The historic 1812 mansion was a gift to the City of Natchez almost 100 years ago, along with 220 acres of land around it now known as Duncan Park.
The 16 members of the Auburn Garden Club maintain the house and the grounds immediately around it.
“We were sitting around talking about how pretty the house looks with Christmas decorations,” said club member Donna Martello.
“This is a city-owned property. We decided we ought to invite city people to come see it.”
Dottie McGehee, president of the club, said she hopes the open house at Christmastime becomes an annual tradition.
Club members work hard but have a good time keeping the house and especially have fun decorating for Christmas, McGehee said.
“We want the people of Natchez to understand what we do,” she said. “Natchez residents always are welcome to come through the house free of charge. It’s always free to them.”
Greenery and holiday baubles adorn the mantelpieces, and the famous spiral staircase features luxurious garlands from the first to second floors.
Centerpieces on tables and decorated trees accentuate the season, as well.
Lyman Harding hired Levi Weeks to build Auburn for him. It would be significant in design, one of the first brick houses in the Deep South to employ the two-story columned portico on the front.
Stephen Duncan was the second owner of Auburn. He enlarged the house, adding wings on each side.

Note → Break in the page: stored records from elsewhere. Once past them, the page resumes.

crystal, space group, theory, electron effective mass [m_e]
C₆H₂Cl₃OTl, "C2/c, #15", r2SCAN+rVV10, 1.30
KAsO₂ (potassium arsenite), "Pbcm, #57", r²SCAN, 2.30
Simulation summary

When CH3C(C)CHC(C)CH2(ads) → CH3C(C)CH(ads) + CH2CC(ads) on Ru(10-15) is calculated with RPBE//rev-vdW-DF2, the activation barrier from the adsorbed reactant is 1.06 eV.
We ran rev-vdW-DF2 on the reaction Al(CH3)2Cl* → Al(CH3)2* + Cl* on Mo(110) (remark: this method missed its lab check; it probably has a faster way to split) and found that its activation barrier from the adsorbed reactant is 0.01 eV and its energy of the transition state relative to the gas-phase reactant is -2.00 eV.
When the reaction Rh(cyclo[CH2CHCHCHCHCH])* → Rh* + cyclo[CH2CHCHCHCHCH]* on Rh(211) is calculated with r2SCAN+rVV10//rev-vdW-DF2 (remark: the same calculation in rev-vdW-DF2 missed its lab check; the slab's lower magnetic state isn't used), the activation barrier from the adsorbed reactant is 0.65 eV.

Descendants of Duncan lived in the mansion for a few years after his death in 1867 but increasingly the house was left vacant, said William D. McGehee, who compiled a history of Auburn published earlier this year.
“Once the setting of gala recitals and socials, Auburn sat silent and unused for almost 40 years,” McGehee says in the history.

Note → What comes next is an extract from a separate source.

First-principles data

Formula, Space group, Case, Functional, Result
C14 HfAl2, P63/mmc, "Sc substituting for Hf, 1 in 12", DFT (PBEsol), density of states within about 0.4 eV of the Fermi level 0.385 states/eV per atom
Y3Sc4N7, C2/m, -, r2SCAN meta-GGA, lattice constant a 14.48 Å; lattice constant b 3.303 Å; lattice constant c 8.120 Å; β of the conventional cell 112.1 °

City officials learned in 1910 that Duncan descendants wanted to donate the house and property to the city “for the use and benefit of the public,” the transfer document said.
The new park was to include a golf course. The old house was to remain simply an old house.
“They decided that an empty building would be simpler to deal with than a furnished one, so they sold the contents, including window treatments and chandeliers, at public auction,” William McGehee says in the history.
“Some of the items were purchased by local residents, others scattered to the four winds. Few would ever return to Auburn.”
Some original items have returned, however. During the 1930s, a coalition of Natchez club women known as the Natchez Cooperative Club gained permission to hold their meetings at Auburn and to work with city officials to restore and furnish the house.
Other organizations during the next 50 years would continue, often struggling, to restore and preserve the house.
The Auburn Garden Club, organized at Town and Country Garden Club, took its new name in 1988. Then and now, the volunteers refer to their membership as “the working club.”
They are dedicated to the task, Dottie McGehee said. And they keep a long wish list for future projects.
In the music room on the second floor, a large window is buried beneath boards put across it to create wall space. “We would love to get that window back,” she said. “We believe it is intact behind this board.”
Scraping and painting the hall upstairs is another dream the club members have for the future.
“And if someone has a harp in the attic, we have just the place for it right there,” she said, pointing to a corner in the music room.
The open house will include refreshments. “We’ll bake lots of cookies this week,” McGehee said.